Tuesday, November 15, 2011

The Problem of Pain / A Grief Observed

Pain insists upon being attended to. God whispers to us in our pleasures, speaks in our conscience, but shouts in our pains: it is His megaphone to rouse a deaf world.
Everyone has noticed how hard it is to turn our thoughts to God when everything is going well with us. We "have all we want" is a terrible saying when "all" does not include God... As St. Augustine says somewhere "God wants to give us something, but cannot, because our hands are full - there's nowhere for Him to put it." ... Now God, who has made us, knows what we are and that our happiness lies in Him.
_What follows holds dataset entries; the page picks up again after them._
Calculated properties

## Co$_2$Ru, (100) slab, about 9 Å thick ({10-12} on the underlying hexagonal axes), with Ir for the outermost Co
PBEsol results
calculated bandgap: 0.00 eV

## L12 Pt$_3$Zn(111) in Pm$\bar{3}$m, no. 221, 8.9 Å film
PW91 results
work function: 5.24 eV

At the r2SCAN meta-GGA level, pyrochlore Lu₂V₂O₇ shows a magnetic moment of 0.18 μB/atom. As measured, it has a saturation moment per atom of 0.169 μB (pyrochlore, 4.2 K).
At the optB88-vdW level, TiSi [Cmmm, #65] shows a lowest optical phonon at the zone centre (negative if imaginary) of 99.72 cm⁻¹.
According to DFT (PBE), MnSiO₄ [Cmmm, #65] (-0.5% biaxial strain in the (001) plane) has a volume of 8.7 Å³/atom.
According to LAK, SiCO₄ [C2, #5] (at 7.5 GPa) has a calculated smallest direct gap of 5.502 eV.
At the r2SCAN meta-GGA level, Hf₄CN₂ [Cmme, #67] (at 2.5 GPa) shows a longest distance from Hf to its first shell of neighbours of 2.277 Å and a change in volume of -1.046 %.
At the r2SCAN+rVV10 level, Sn₂Ge₂SSe₃ [Pm, #6] (+2.25% shear strain between [001] and [100]) shows a hole mass (harmonic mean over directions) of 0.421 m_e, an energy relative to the unstrained cell of 0.804 meV/atom and a shear stress of 0.458 GPa.
According to DFT (PBE), ZrTiSi₂ [P2₁/m, #11] (-1.5% biaxial strain in the (100) plane) has a density of states within about 0.2 eV of the Fermi level of 0.298 states/eV per atom.
According to HSE06 hybrid DFT, InAlAsSb [Pm, #6] has a calculated smallest direct gap of 0.701 eV.
At the DFT-LDA level, Au₄NBr [P-43m, #215] (remark: without LO-TO splitting) shows a highest zone-center phonon of 681 cm-1.
According to MACE-MPA-0+D3(BJ) (machine-learned potential), zinc-blende AlP [F-43m] has a volume of 20.1 Å³/atom.
According to GW (G0W0 from PBE), CdSnMgO₃ [P4mm, #99] (at 4 GPa) has a calculated smallest direct gap of 2.050 eV.
At the DFT (PBEsol) level, Mn₂OSe [R-3m, #166] (at 5 GPa) shows a lattice constant a of 3.256 Å, a lattice constant c of 16.59 Å, a density of 6.701 g/cm³, a mean distance to the nearest neighbour of 2.255 Å, a shortest distance from O to its first shell of neighbours of 2.162 Å and a longest distance from O to its first shell of neighbours of 2.162 Å.
At the DFT (PBEsol) level, AlFe₃O₆ [R3, #146] shows a hole mass (harmonic mean over directions) of 1.045 m_e and a largest spin moment on one atom of 3.671 μB.
At the SevenNet-l3i5 (machine-learned potential) level, TiAlO3 [R3c] shows a bulk modulus of 209 GPa.
At the PET-OMat-S+D3(BJ) (machine-learned potential) level, Mo₂S₃Se [P2₁/m, #11] (-2.4% biaxial strain in the (001) plane) shows an energy relative to the unstrained cell of 16.33 meV/atom and a mean in-plane stress, positive in tension of -6.241 GPa.
At the DFT (PBEsol) level, CsRbPtI6 [F-43m] shows a volume of 39.2 Å³/atom.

trigonal lithium hafnium fluoride Li2HfF6 [P-31m], neutral H(i) defect, 27-atom simulation cell
functional: HSE
remark: doubtful: the cell, or its vacuum, may be too small for this result
largest atomic shift in the host crystal: 0.413 Å

monoclinic magnesium yttrium hafnium oxide MgY2HfO6 [P21/c]
functional: HSE
calculated largest energy gap near the Fermi level: 6.423 eV
calculated occupied-unoccupied gap: 6.423 eV

ZrS3 [P21/m]
functional: rev-vdW-DF2
mean atomic volume: 20.7 Å^3/atom

rhombohedral sodium lutetium selenide NaLuSe2 [R-3m]
functional: HSE
calculated lowest direct band-gap energy E_dir: 3.936 eV

hexagonal perovskite Nb4Ba5O15, Re(Nb) defect (6-fold site), 1 in every 4 substituted
functional: r²SCAN
length of lattice vector a: 5.789 Å
lattice constant c: 11.79 Å
doped-site bond distance d_avg, averaged over the 6 nearest neighbours: 1.978 Å
volumetric strain based on volume per atom: -1.028 %

YCo2Si2 [I4/mmm]
functional: r2SCAN+rVV10
DOS within ~0.4 eV of EF: 0.515 states/eV per atom

AlMg2SbO6 [R3]
functional: SevenNet-l3i5+D3(BJ) (machine-learned potential)
formation energy per atom: -2.46 eV atom⁻¹

defect antifluorite CoLi6O4, Cd(Li) defect (site 2 of 2), 1 in every 24 substituted
functional: PBEsol+U
total magnetic moment per cell: 11 μB
largest local spin magnetic moment μ_spin: 2.650 μB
Simulation summary

clean Ru(0001) compared with amorphous HfO2 with an OH density of 6.7 nm⁻², initial uptake of HfI4 with no inhibitor, precursor at 10 Pa / transition-state theory on r²SCAN+rVV10 (no better than guessing on published processes) (remark: this method missed its lab check on sticking probabilities; first steps on ideal surfaces, not a film's selectivity; one patch of a glass that a learned potential made; this approach missed its lab check on selectivity; uptake on HfO2 may be too high; uptake on Ru(0001) may be too high) / decadic logarithm of the uptake rate ratio r(Ru(0001))/r(HfO2) at 150 °C 0.0 / decadic logarithm of the uptake rate ratio r(Ru(0001))/r(HfO2) at 250 °C 0.0 / decadic logarithm of the uptake rate ratio r(Ru(0001))/r(HfO2) at 350 °C 0.0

r2SCAN + T-matrix and Boltzmann transport gives Sb(C) in 3C-silicon carbide (+1 charge state, 1 × 10²⁰ defects per cm³, excluding phonon scattering by free carriers) (remark: this method missed its lab check on dopants that give free carriers; the defect's scattering is probably a little low; may not be converged in the phonon mesh) a LTC at 300 K with a 20 nm boundary MFP of 28.4 W/(m K), a LTC at 300 K with a 100 nm boundary MFP of 59.2 W/(m K) and a LTC at 300 K with a 1000 nm boundary MFP of 91.5 W/(m K).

Simulation summary

Mg4PCl5 in P-62m by PET-OMAD-S (machine-learned potential) (remark: without LO-TO splitting) → highest Γ-point phonon frequency 380 cm^-1
F10Ge3Hf in Pmmm, #47 by SevenNet-0 (machine-learned potential) (remark: without LO-TO splitting) → highest Γ-point phonon frequency 511 cm^-1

{"compound": "K2ZnMo2O8", "space_group": "#81", "method": "r2SCAN+rVV10", "bulk modulus [GPa]": 21}
{"compound": "Ga4SnSb3", "space_group": "I-42m", "method": "r2SCAN", "energy of formation [eV per atom]": -0.13}
{"compound": "AlRe3O12", "space_group": "#146", "system": "(01-12) surface plane", "method": "r2SCAN", "remark": "perhaps lowered by a distortion", "surface energy [J/m²]": 0.39}
{"compound": "MgCdSi2AsP3", "space_group": "#1", "method": "r2SCAN", "volume [Å³ per atom]": 21.6}
{"compound": "cubic BAs", "space_group": "#216", "system": "temperature: 300", "method": "Boltzmann equation in PBEsol", "mean lattice thermal conductivity at 300 K by the Boltzmann equation in PBEsol [W/(m K)]": 1245.94, "lattice thermal conductivity in its worst direction at 300 K by the Boltzmann equation in PBEsol [W/(m K)]": 1245.94, "ratio of the best direction's lattice thermal conductivity to the worst's at 300 K by the Boltzmann equation in PBEsol": 1.00, "mean width of the phonons, as a share of their frequency, at 300 K by the Boltzmann equation in PBEsol [%]": 0.03, "share of the lattice thermal conductivity that is tunnelling between modes at 300 K by the Boltzmann equation in PBEsol [%]": 0.05, "experimental value": "thermal conductivity = 1320 W/(m K) (295 K)"}
{"compound": "Ag3CdIn4", "space_group": "#166", "method": "r2SCAN+rVV10", "plasma frequency along a [eV]": 9.17, "plasma frequency along b [eV]": 9.17, "plasma frequency along c [eV]": 6.94, "highest plasma frequency of any direction [eV]": 9.17}
{"compound": "CuCd2InS4", "space_group": "#82", "method": "r2SCAN+rVV10", "shear modulus [GPa]": 21, "Young's modulus [GPa]": 56}
{"compound": "Pb7Bi4Te11Se2", "space_group": "#2", "system": "temperature: 600, bands: hse06, carriers: electrons, doping: 19", "method": "AMSET without the carriers' screening of phonons (r2SCAN's bands fitted to HSE06's, with spin-orbit coupling)", "share of polar phonons in the pure crystal's scattering of electrons at 600 K [%]": 90, "rate at which polar phonons scatter electrons in the pure crystal at 600 K [per ps]": 92.4, "Seebeck coefficient with 10¹⁹ electrons per cm³ at 600 K by AMSET [μV/K]": -304}
{"compound": "EuTa2O6", "space_group": "#62", "system": "temperature: 300", "method": "HSE06", "remark": "without scattering by spins", "lattice thermal conductivity in its best direction at 300 K by the Boltzmann equation in HSE06 [W/(m K)]": 8.24, "mean lattice thermal conductivity with one isotope of each element at 300 K by the Boltzmann equation in HSE06 [W/(m K)]": 5.07, "lattice thermal conductivity along a at 300 K by the Boltzmann equation in HSE06 [W/(m K)]": 3.29, "lattice thermal conductivity along b at 300 K by the Boltzmann equation in HSE06 [W/(m K)]": 8.24, "lattice thermal conductivity along c at 300 K by the Boltzmann equation in HSE06 [W/(m K)]": 3.40}
{"compound": "galena (PbS)", "space_group": "Fm-3m", "method": "HSE06", "theoretical least direct gap [eV]": 0.87, "experimental value": "smallest direct gap = 0.41 eV (rocksalt, 300 K)"}
{"compound": "Mo2MnFeB3", "space_group": "#63", "system": "double counting: fixed, bands: r2scan, kelvin: 600", "method": "r2SCAN+DMFT at 600 K with a fixed double counting", "resistivity's change with a tenth of the assumed scattering rate [%]": 46}
{"compound": "CuAmO2", "space_group": "P63/mmc", "method": "r2SCAN+U", "shear modulus [GPa]": 28, "Young's modulus [GPa]": 78}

Yet we will not seek it in Him as long as He leaves us any
other resort where it can even plausibly be looked for. While what we call "our own life" remains agreeable we will not surrender it to Him. What then can God do in our interests but make "our own life" less agreeable to us, and take away the plausible sources of false happiness?
Let me implore the reader to try to believe, if only for the moment, that God, who made these deserving people, may really be right when He thinks that their modest prosperity and the happiness of their children are not enough to make them blessed: that all this must fall from them in the end, and that if they have not learned to know Him they will be wretched. And therefore He troubles them, warning them in advance of an insufficiency that one day they will have to discover.

...
No one ever told me that grief feels so like fear. I am not afraid, but the sensation is like being afraid. The same fluttering in the stomach, the same restlessness, the yawning. I keep on swallowing.
The writing is so raw and honest and beautiful - it makes me cry.